“Presidental Image” exhibit opens

Students and community members browse through ”The Presidential Image: 70 Years of the Best in White House Photography” gallery in the atrium of Mass Media & Technology Hall on Thursday, September 27. The gallery featured presidential images from the Photographer of the Year International Archive.

Taylor Harrison

President Obama and other presidents will be hanging out in Mass Media for a couple of weeks. 

A new exhibit, “The Presidential Image,” that opened Thursday night in Mass Media and Technology Hall showcases photos of presidents ranging from Franklin D. Roosevelt to Barack Obama. The exhibit’s official opening was followed by a lecture and a panel of photojournalists who have photographed at the White House.

The exhibit, which will be at WKU until Oct. 16, show a wide variety of moments from the men experienced during their time as president.

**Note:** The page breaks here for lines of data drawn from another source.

Formula; Space group; Case; Theory; Remark; Result
Ti3Cu4; I4/mmm; cadmium at the titanium position (10-fold site), site fraction 1/15; WC; doubtful: it includes the strain energy of another functional's geometry; substitution energy 0.68 eV
La3P2S; P-3m1; -; DFT (PBEsol); -; B0 82 GPa
Cd3Zn3Se5Te; Cm; neutral selenium monovacancy (site 5 of 5), 36-atom supercell; r2SCAN meta-GGA; -; "average outward movement of the atoms coordinating the defect site -0.363 angstrom; maximum host-atom displacement 0.669 angstrom"
LaZnSi; P-6m2; Li substituting for Zn, 1 in 8; OFR2; doubtful: it includes the strain energy of another functional's geometry; substitution energy 0.68 eV
NbS; P3m1; cerium at the niobium position, site fraction 1/18; DFT (PBEsol); -; substitution energy -0.18 eV
Sr2RuH6; Fm-3m; -; HSE06 hybrid DFT; -; "vL (polycrystal) 4.803 km s⁻¹; vt (polycrystal) 2.851 km s⁻¹; θD from the mean sound velocity 409.4 K"
SrMgPdAg; R3m; platinum at the palladium position, site fraction 1/8; HSE06 hybrid DFT; -; density of states within about 0.4 eV of the Fermi energy 0.330 states/eV per atom
ordered IrRhZnAl0.25In0.75; P-43m; -; DFT (PBEsol); -; B0 208 GPa
MnFe4Al3; P4/mmm; (110) surface, 6.0 Å thick film; DFT (PBEsol); -; workfunction 4.84 eV
Zn2SnSe2S2; P2; -; HSEsol; doubtful: it includes the strain energy of another functional's geometry; E_mix (ref. Zn2SnSe4 and Zn2SnS4, both P-42m) 5.503 meV atom⁻¹
ZrPt2Se4Te2; P3m1; -; rev-vdW-DF2; -; density of states within about 0.4 eV of the Fermi energy 0.280 states/eV per atom
SrMg2CrN4; Pmn21; -; MS-PBEl; doubtful; average electron effective mass 2.46 m₀
TiCu6GeSe8; I-4m2; neutral Cu-on-Se antisite (next to 3 Cu and 1 Ge), 32-atom cell, from the pure elements; DFT-LDA; doubtful: it includes the strain energy of another functional's geometry; defect formation energy 2.47 eV
Na2Li2RuO4; C2/m; platinum at the lithium position, site fraction 1/6; HSE06 hybrid DFT; not the ground state; "calculated energy separation between the highest filled and lowest empty states 0.922 eV; net spin magnetisation per cell 7 Bohr magnetons; highest spin magnetic moment among all atomic sites 1.594 Bohr magnetons"
In4NP2As; Cm; (010) surface, 10.1 Å film; SG4; -; IP 4.90 eV
K2Cu3Ge5O14; P-1; neutral O vacancy (site 6 of 7), 48-atom cell; HSE06 hybrid DFT; -; "calculated width of the largest electronic gap close to EF 2.465 eV; calculated energy separation between the highest filled and lowest empty states 2.465 eV; net spin magnetisation per cell 6 Bohr magnetons; highest spin magnetic moment among all atomic sites 0.760 Bohr magnetons"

Some, like the shot of Gerald Ford swimming underwater, are lighthearted. Others depict serious moments in history, such as the photograph of an assassination attempt on Ronald Reagan.

One of the speakers at the lecture was David Hume Kennerly, a Pulitzer Prize and Emmy award-winning photographer who served as Ford’s White House photographer. He started off the evening by showing some of his own pictures — including one depicting a mass suicide and murder.

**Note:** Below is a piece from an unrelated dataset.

| Formula | Space group | Theory | Result |
|---|---|---|---|
| CaTaO₃ | Pm3̄m, #221 | PBE | formation energy -2.76 eV atom⁻¹ |
| Li₂HN | R3m, #160 | optB88-vdW | theoretical bandgap energy 2.81 eV |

“It’s one of the only stories that ever gave me nightmares,” Kennerly said.

Kennerly also showed pictures he shot of boxing matches and political figures. And later, a picture he took of Beyoncé – though at the time he didn’t know who she was and had to ask Denzel Washington.

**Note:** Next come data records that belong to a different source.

| Crystal | Space group | Case | Theory | Remark | Result | experiment |
|---|---|---|---|---|---|---|
| gas-phase ion-pair formation e⁻ + SiMe3(NHSiMe3) → SiMe2(NHSiMe3)⁺ + CH3⁻ + e⁻ | - | - | B2GP-PLYP-D3(BJ)//ωB97X-D3(BJ) | not checked against measurements | reaction threshold energy from thermochemistry at 0 K 9.26 eV | - |
| rutile-phase TiO2 containing 1 Ga in place of Ti and 1 Cl in place of O per 8 formula units | - | lowest-energy configuration found, relaxed to zero stress, space group Cm | r²SCAN+rVV10 | not checked against measurements | ⟨Ga–X⟩ bond length 1.979 Å; minimum bond length around Ga 1.904 Å; Ga effective coordination number 5.4; maximum displacement of gallium atoms from their ideal sites 0.22 Å; ⟨Ti–X⟩ bond length 1.935 Å; minimum bond length around Ti 1.793 Å | - |
| ruthenium at the Σ3 (110) twist boundary in body-centered cubic molybdenum | - | 1 solute atom per 0.84 nm² | r2SCAN | not checked against measurements | surface segregation energy from a substitutional site in bulk Mo, solute at its most stable site on either fracture surface (negative if bound) -0.61 eV | - |
| B in place of one Sc atom 2.6 Å below the Al/Sc-terminated Al3Sc(111) surface | - | B relaxes off the site | RPBE on rescaled rev-vdW-DF2 geometries | the same calculation in rev-vdW-DF2 missed its lab check on pure metals | substitution energy E_sub with BH3 gas minus 3/2 H2 as the B reservoir and solid Sc as the Sc reservoir 2.46 eV; segregation energy E_seg with respect to the same type of site at a depth of 4.9 Å (negative if this site is favoured) -0.41 eV | - |
| first transition state in the aqueous cleavage of the Si-Si bond of Si(SiH3)2(OH)-SiH3 (a cluster model of silicon) by HF2⁻ | - | 3 further explicit waters, etchant at 1 mol/L, associative path; at this point: Si-F forms | B3LYP-D4/C-PCM | - | Si–Si distance to the leaving group 2.390 Å; absolute value of the imaginary frequency 120 cm⁻¹; forming Si–F bond distance 2.218 Å; angle between the incoming and leaving groups at the reaction center 174 deg | - |
| ion-pair dissociation of gaseous GaO into Ga⁺ and O⁻ by electron impact | - | - | ωB97M-V//ωB97X-D3(BJ) | not checked against measurements | reaction threshold energy from thermochemistry at 0 K 8.47 eV | - |
| overall reaction TiCl4(g) + 4 SiH3N(CH3)2(g) = TiSi2(s) + 4 CH3NCH2(g) + 2 SiCl2(g) + 8 H2(g) | - | - | ωB97M-V with measured sublimation enthalpies and rev-vdW-DF2's formation energy of the solid | this method missed its lab check | enthalpy of reaction at 298 K 7.07 eV | - |
| methylated amorphous SiO2 with 2.8 × 10¹⁴ Si-CH3/cm² and 1.4 × 10¹⁴ OH/cm² (SiOCH model) | - | reaction Ru(chd)(CO)3 → Ru(chd)(CO)2* + CO (Ru(chd)(CO)3 = tricarbonyl(1,3-cyclohexadiene)ruthenium), 1.45 nm² supercell, gas pressure 10 Pa | transition-state theory on optB88-vdW//r²SCAN+rVV10 | r2SCAN+rVV10 missed its lab check on sticking probabilities; one patch of a glass that a learned potential made; the slab may have a lower form; with estimated vibrations | Arrhenius activation energy of the surface reaction starting from the adsorbed state at 250 °C 1.48 eV; log k (base 10, k in s⁻¹) for the surface reaction from the adsorbed state at 250 °C -1.4; base-10 logarithm of the reverse rate coefficient in s⁻¹ at 250 °C 10.2; log10 of the fraction of impinging molecules that react at 250 °C -12.6 | - |
| Al_Zr–V_O pair at the 180° (100) DW in polar o-phase ZrO2 (Pca2_1) | - | same tetragonal distortion in both domains, no polar-layer offset, q = +1, complex at nonpolar parent coordinates (0, 0, 0) and (0.25, -0.25, 0.25), 3-coordinate O site, 51 Å² of DW per complex, DW motion without O leaving its cation tetrahedron | LDA on r²SCAN+rVV10 geometries | not checked against measurements; depends on the cell's width | domain-wall motion barrier without the defect, for the same wall area 0.186 eV | - |
| LuPd3 | Pm-3m | - | RPBE | - | a-axis length 4.131 Å | a = 4.029 Å (diffraction) |
| free-standing (011) slab of polar orthorhombic (Pca21) Hf0.5Zr0.5O2 with 8 cation layers | - | P ∥ c, alternating Hf/Zr planes, 4 H2O(ads)/37 Å² on each face | r²SCAN+rVV10 | not checked against measurements | mean cation q_Bader (cation layer 1 from the +P face) 2.67 e; mean cation q_Bader (cation layer 2 from the +P face) 2.68 e; mean cation q_Bader (cation layer 3 from the +P face) 2.67 e; mean cation q_Bader (cation layer 4 from the +P face) 2.67 e; mean cation q_Bader (cation layer 5 from the +P face) 2.67 e; mean cation q_Bader (cation layer 6 from the +P face) 2.67 e | - |
| reaction SiN(CH3)2* → N(CH3)2* + Si* on Si-terminated hexagonal MoSi2(10-11) | - | - | r²SCAN+rVV10//rev-vdW-DF2 | the same calculation in rev-vdW-DF2 missed its lab check | E_a from the adsorbed reactant 0.89 eV | - |
| amorphous In-Ga-Zn oxide (In:Ga:Zn = 1:1:4) | - | Zn atom (bonded to 4 O; 3.12 Å from the defect) at an O vacancy (charge 0; the missing O was bonded to 1 In, 1 Ga and 1 Zn; nearest metals In at 1.1 Å, Zn at 1.8 Å, Ga at 2.9 Å, Zn at 3.1 Å and Zn at 3.3 Å) | HSE06 on r²SCAN geometries | such values missed their lab check; a learned potential made the glass | zinc-67 quadrupolar coupling C_Q -13.3 MHz | - |
| YCoC2 | Amm2, no. 38 | r2SCAN-optimized geometry with lattice parameters a < b < c | r²SCAN with spin–orbit coupling | - | specific Sharvin conductance, (111) plane 0.279 ×10¹⁵ S/m² | - |
| gas-phase ligand exchange CoCp2 + AlCl3 → CoCpCl + AlCpCl2 | - | - | ωB97X-D3(BJ) | spin-contaminated | transition-state entropy at 298 K and 1 bar (relative to the separated reactants, doublet path, step 1 of 2) -178.8 J/(mol K); zero-point contribution to the transition-state enthalpy (relative to the separated reactants, doublet path, step 1 of 2) 5.2 kJ/mol | - |
| reaction [Ga(H2O)6]³⁺ + C2H3N ⇌ [Ga(C2H3N)(H2O)5]³⁺ + H2O in aqueous solution | - | ligand, in any protonation state: acetonitrile | LC-ωPBE-D3(BJ)/SMD//B3LYP-D4 with no outer waters | the same calculation in ωB97M-V/SMD missed its lab check; the method's mean absolute error on like measurements is 8.8 log units | common logarithm of the equilibrium binding constant at 25 °C -1.6 | - |
| an isolated pair of neutral Sr and In atoms | - | lowest electronic state found, spin-unrestricted | scalar-relativistic Hartree-Fock | unlike r2SCAN's | N_α − N_β at R = 1.1 Å 3; N_α − N_β at R = 1.2 Å 3; N_α − N_β at R = 1.3 Å 3; N_α − N_β at R = 1.4 Å 3; N_α − N_β at R = 1.5 Å 3 | - |
| free-standing (111) slab of polar orthorhombic (Pca21) HfO2 with 5 cation layers | - | polar c axis, 1×2 supercell, 3 OH⁻ adsorbed on the positive surface and as many H⁺ on the negative surface per 90 Å² cell | r²SCAN+rVV10 | the same calculation in HSE06 missed its lab check; sensitive to the arrangement of H; the k-mesh can miss a band edge | ionization energy (IE) from the bulk VBM at the face with positive polarization charge 6.64 eV; ionization energy (IE) from the bulk VBM at the face with negative polarization charge 5.79 eV | - |
| amorphous Si3N4 with 4.3 NH2 and 4.3 NH per nm² | - | bis(cyclopentadienyl)dihydridomolybdenum adsorbed, 1.16 nm² cell | transition-state theory on HSE06-D3(BJ)//r²SCAN+rVV10 | not checked against measurements; one patch of a glass that a learned potential made; the slab has a lower form | activation energy for molecular desorption from the Arrhenius equation at 250 °C 0.88 eV; decadic logarithm of the molecular desorption rate constant in s⁻¹ at 150 °C 6.7; decadic logarithm of the molecular desorption rate constant in s⁻¹ at 250 °C 8.7; decadic logarithm of the molecular desorption rate constant in s⁻¹ at 350 °C 10.1; decadic logarithm of the molecular desorption rate constant in s⁻¹ at 450 °C 11.0 | - |
| Rh5Si3 | Pbam, no. 55 | - | r²SCAN+rVV10//rev-vdW-DF2 | not checked against measurements | G_f at 200 °C (harmonic phonon calculation) -0.792 eV per atom; G_f at 300 °C (harmonic phonon calculation) -0.794 eV per atom; G_f at 400 °C (harmonic phonon calculation) -0.797 eV per atom | - |
| pristine (100) surface of TiN | - | reaction ethanedithiol → C2H5S2* + H* (by S-H scission, on the surface's metal atoms; ethanedithiol = 1,2-ethanedithiol), slab cell with a surface area of 1.16 nm² | r²SCAN+rVV10 | a structure isn't fully relaxed | d_TS(S–H) of the bond cleaved in the reaction 1.74 Å; minimum possible magnitude of the transition state's imaginary frequency 1033 cm⁻¹ | - |
| gas-phase reaction CoCp(CO) + Si(OH)(CH3)(OSiH3)2 → CoH(OSi(CH3)(OSiH3)2)Cp(CO) | - | second reactant: a molecular model of a silanol beside a methyl; surface modeled: a low-k organosilicate | transition-state theory with Eckart tunneling on r²SCAN-D4//ωB97X-D3(BJ) | not checked against measurements; needs a change of spin, so may be far slower | decadic logarithm of the infinite-pressure rate coefficient in cm³ s⁻¹ molecule⁻¹ for the singlet route at 100 °C -21.6; decadic logarithm of the infinite-pressure rate coefficient in cm³ s⁻¹ molecule⁻¹ for the singlet route at 200 °C -20.9; decadic logarithm of the infinite-pressure rate coefficient in cm³ s⁻¹ molecule⁻¹ for the singlet route at 300 °C -20.3; decadic logarithm of the infinite-pressure rate coefficient in cm³ s⁻¹ molecule⁻¹ for the singlet route at 400 °C -19.9 | - |
| gas-phase reaction Cr(C2Me2)(CO)5 → Cr(CO)5 + butyne | - | C2Me2: 2-butyne, butyne: 2-butyne | PBE0-D3(BJ) | - | R(Cr-C_LG) in the reactant, LG = leaving group 2.447 Å; total Wiberg-Mayer bond order to the dissociating ligand 0.34; atoms-in-molecules (AIM) charge on the leaving ligand in the reactant 0.06 e; electronic bond dissociation energy without fragment relaxation 138 kJ mol⁻¹ | - |
| HCOOH/Cu2O(111) adsorption system with a bare substrate | - | non-dissociative adsorption, θ = 0.81 nm⁻² | r²SCAN+rVV10 | partly dissociated, with a bond stretched by over 18% | net QTAIM charge of the adsorbate -0.02 e; vacuum level shift upon adsorption -0.20 eV | - |
| thermal ALD of Ir on Ir(111) from Ir(CH2CHCHCH2)Cp, then O2, then CH3OH | - | doses: 10 Pa for 2 s then 100 Pa for 10 s then 100 Pa for 10 s, with 5 s purges | a mean-field microkinetic model on optB88-vdW//rev-vdW-DF2 (worse than guessing on published processes) | this model missed its lab check; the model has no sink for the precursor's carbon, so any that stays limits growth; no growth of Ir, with solid C favoured; that may be false, as this functional puts deposition too far uphill | net Ir gain per ALD cycle at a substrate temperature of 100 °C 0.00 atoms/nm²; net Ir gain per ALD cycle at a substrate temperature of 200 °C 0.00 atoms/nm² | - |
| the reaction TaCl* → Ta* + Cl* on Si-terminated TaSi2(10-12) | - | - | r²SCAN+rVV10//rev-vdW-DF2 | this method puts whole depositions too far uphill | surface reaction energy ΔE, each adsorbate in its own cell 1.31 eV | - |
| the reaction 3 Ir(acac)(CO)2(g) + 5 SiH3N(CH3)2(g) → Ir3Si5(s) + 3 CH3C(O)CHCCH2(g) + 2 CH3NCH2(g) + 3 HCN(g) + 9 CO(g) + 35/2 H2(g) | - | acac: acetylacetonate | optB88-vdW//rev-vdW-DF2 | this method missed its lab check, putting depositions too far uphill | E_elec(products) − E_elec(reactants) 19.52 eV; reaction Gibbs energy at 200 °C with all gaseous species at partial pressures of 1 bar -1.05 eV; reaction Gibbs energy at 300 °C with all gaseous species at partial pressures of 1 bar -4.60 eV; reaction Gibbs energy at 400 °C with all gaseous species at partial pressures of 1 bar -8.18 eV | - |
| 2H-tungsten disulfide | P63/mmc, no. 194 | W-site Sc (Sc(W)), each chemical potential set to the energy per atom of the pure element | rev-vdW-DF2 with HSE06 band edges | not checked against measurements | midgap formation energy -0.66 eV; favored charge state for the Fermi level at the gap center -1 e | - |
| N2 adsorbed on AlN(0001) with NH2 on 3/4 of the top Al atoms and NH3 on the remaining 1/4 | - | non-dissociative adsorption, θ = 1.00 nm⁻² | RPBE-D3//r²SCAN+rVV10 | not checked against measurements; the slab has an unscreened polarization field | E_ad (negative values indicate attraction to the surface) -0.11 eV | - |
| amorphous SiO2 network averaging 1/6 OH group per Si atom (model stoichiometry Si36O75H6) | - | reaction Si-OH + NH3 → Si-NH2 + H2O of one molecule with one Si-OH bond, at one 1.61 Å bond picked for a low transition state, with the attacked Si bonded to 4 O, and the leaving O to 1 H and 1 Si at an angle of 125° to the bond, in the product | r²SCAN+rVV10 | the glass is a bond-switching model | net Bader charge of the silicon atom under attack 3.23 e; Bader charge on the N atom of the molecule -1.68 e | - |
| Ru(10-15) with adsorbed CHCHCCO | - | - | rev-vdW-DF2 | - | shortest adsorbate-to-substrate C–Ru bond distance 1.99 Å; shortest adsorbate-to-substrate O–Ru bond distance 2.14 Å; longest C-H bond length in the adsorbate 1.11 Å; longest C-C bond length in the adsorbate 1.44 Å; adsorbate C–O bond length 1.36 Å | - |
| lithium tantalate | R3c, no. 161 | LiNbO3-type, uniaxial tension along [2-1-13], other stress components relaxed | r2SCAN | - | true stress in tension at 1% strain 2.38 GPa; true stress in tension at 2.5% strain 5.79 GPa; true stress in tension at 5% strain 10.4 GPa; true stress in tension at 7.5% strain 13.3 GPa; true stress in tension at 8.8% strain 13.7 GPa; true stress in tension at 10% strain 13.3 GPa | - |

After showing examples of his own work he began talking about presidential photography from Lincoln to Obama.

“Lincoln was the first president to really understand the power of photography,” Kennerly said.

He said Lincoln attributed an iconic photo taken of him as what won him the presidency.

When Kennerly was Ford’s photographer, he said he had the president’s complete trust.

“There was very little I wouldn’t photograph,” Kennerly said.

During the panel following the lecture, Kennerly was joined by Luke Sharrett — a WKU student and contract photographer with The New York Times covering the 2012 presidential election. The moderator was Mike Davis, deputy director of photography for visuals during the first four years of the George W. Bush presidency.

Sharrett talked about the excitement he felt the first time he was at the White House, waiting to get a photograph of George W. Bush.

“I kept moving my shutter speed higher and higher because my hands were shaking and I knew if I didn’t have like a thousandth of a second, then my picture was going to be blurry,” Sharrett said. “Like I was so excited I was shaking and it was pretty surreal.”

Sharrett said it was also strange seeing President Obama or shaking hands with him when he wasn’t taking pictures.

“It’s a lot different when you don’t have a camera in your hand,” Sharrett said.

Kennerly also talked about the importance of getting photographs of smaller moments, not just the big story.

“It’s not always the fire or whatever’s going on. I mean, a lot of times, you’ve got to look around and see what’s happening on the peripheral of a big story.” Kennerly said.

Loup Langton, director of the School of Journalism and Broadcasting, said the exhibit could help provide context for people.

“There are all facets of the presidency represented in these photos,” Langton said.